**Exercise description:** List every real country that is mentioned by name in the interview on the trade agreement between the UK and the EU, leaving out the hypothetical country X.
[Opening Excerpted text section]
The concept of level playing field was crucial during the negotiations. Could you shed light on this concept as well as on its role?
It is the question of how we trade fairly. Let me highlight it with a hypothetical example about country X. Let’s say that country X tomorrow decides that environmental protection is not good for their economy so they are going to get rid of it altogether. What would happen if there is zero tariffs between Hungary and country X? Well, a Hungarian factory which is subject to a lot of environmental obligations since Hungary does not want to have a lot of carbon-dioxide in the atmosphere, will say that they would rather produce at half the cost and move to China. They move to China and they export back the products at zero tariffs. In this way they can outcompete all Hungarian factories that comply with environmental law.
In the end you have done nothing against carbon-dioxide emissions and you lost your industry as well.
So this is a significant problem across the board since regulation increases the costs of production. How would you protect yourself? Traditionally, through the use of tariffs. But of course in a free trade deal you try to get rid of tariffs so the EU wants to bring in level playing field requirements. The public discussions on both sides did not really reflect the problem fairly however, in that they always suggested that only the UK will have lower standards. This is a trade issue for most countries.
How can one enforce the obligations of the agreement and level playing field requirements?
One of the important changes of the agreement is that in the past, under EU law, an importer could go to a court of an EU Member States and enforce EU law. But this avenue is gone with respect to the UK. Now, in general
you have to resort to State-State dispute settlement
or, for level playing field, additionally a new rebalancing mechanism. For state aid law there is also a provision on some powers national courts and tribunals have to have. The reality of State-State dispute settlement is that it is comparatively rarely used. Therefore, both UK and EU companies will find it much harder to have treaty obligations imposed on the UK or on an EU Member State. This will also be true for the level playing field.
One other aspect of the State-State dispute settlement mechanism is that it usually involves factors other than the actual dispute…
That is exactly true. That is why small exporters if they are not symbolic or do not produce a symbolic product of a specific country or do not have direct lines to the government, will have no chance to bring cases. The same is true for the level playing field. If this is not either very drastic or economically relevant or highly symbolic, it does not seem to me that this will be used very often.
What will happen with the protection of British investments in the EU and vice versa?
The agreements do not contain investor-state dispute settlement (ISDS). I think this has two reasons. On the one hand, the EU cannot do ISDS as an EU-only agreement. On the other hand,
the UK has never terminated its own investment treaties that she once concluded with Central and Eastern European countries.
Based on EU law, the UK was committed to terminate those treaties but in the end they never did that. The EU even started infringement proceedings against the UK for not terminating them. The legal obligation arouse under EU law and now the question is whether this legal obligation survives or it is gone with Brexit becoming real. From a practical standpoint I am not sure the UK will terminate those investment treaties.
By regaining its independence, how does the leverage of the UK likely change vis-à-vis third countries?
There are arguments on both sides. Of course, as a separate country, the UK can pursue its own interests. That can lead to a better targeted negotiation approach. However, its negotiating power has significantly reduced. On the whole, I think the targeted approach will not entirely compensate for this reduction. However, I am not entirely sure that some of the changes that a trade agreement – for example with Australia or with the United States – implies are not precisely what a lot of people, politicians in particular want.
We need a more honest debate about the regulation that the UK wants.
[Closing Excerpted text section]
[Opening Source data section]
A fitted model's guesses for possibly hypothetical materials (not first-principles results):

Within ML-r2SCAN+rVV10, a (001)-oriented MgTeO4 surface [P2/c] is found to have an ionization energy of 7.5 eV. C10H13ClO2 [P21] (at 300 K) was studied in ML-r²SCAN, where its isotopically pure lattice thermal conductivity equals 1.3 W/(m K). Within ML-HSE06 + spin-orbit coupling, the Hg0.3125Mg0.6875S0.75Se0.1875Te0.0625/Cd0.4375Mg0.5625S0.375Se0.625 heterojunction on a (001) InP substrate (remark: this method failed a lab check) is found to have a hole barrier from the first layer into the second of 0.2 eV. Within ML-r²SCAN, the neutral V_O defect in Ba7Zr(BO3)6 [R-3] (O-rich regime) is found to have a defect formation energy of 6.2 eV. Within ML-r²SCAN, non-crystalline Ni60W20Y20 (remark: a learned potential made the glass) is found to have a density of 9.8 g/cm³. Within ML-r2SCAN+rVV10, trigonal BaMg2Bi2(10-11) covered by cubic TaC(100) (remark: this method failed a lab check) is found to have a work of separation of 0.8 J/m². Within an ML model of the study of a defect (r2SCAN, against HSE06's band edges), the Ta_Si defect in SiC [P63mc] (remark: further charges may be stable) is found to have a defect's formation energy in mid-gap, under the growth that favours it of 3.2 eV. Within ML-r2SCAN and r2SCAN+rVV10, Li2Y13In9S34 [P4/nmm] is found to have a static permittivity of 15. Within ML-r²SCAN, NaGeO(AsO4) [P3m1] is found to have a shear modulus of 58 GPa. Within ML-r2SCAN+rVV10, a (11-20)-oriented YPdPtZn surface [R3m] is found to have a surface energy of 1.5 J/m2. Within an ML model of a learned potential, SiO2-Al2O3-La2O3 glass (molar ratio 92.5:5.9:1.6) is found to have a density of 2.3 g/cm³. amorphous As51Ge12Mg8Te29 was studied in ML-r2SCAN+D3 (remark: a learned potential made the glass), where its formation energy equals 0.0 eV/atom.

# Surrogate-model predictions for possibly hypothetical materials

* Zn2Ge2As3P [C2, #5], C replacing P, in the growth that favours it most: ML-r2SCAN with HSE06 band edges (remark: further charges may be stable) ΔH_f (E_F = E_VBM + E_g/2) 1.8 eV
[Closing Source data section]
**Solution for this task:**
- Hungary
- China
- The UK
- Australia
- The United States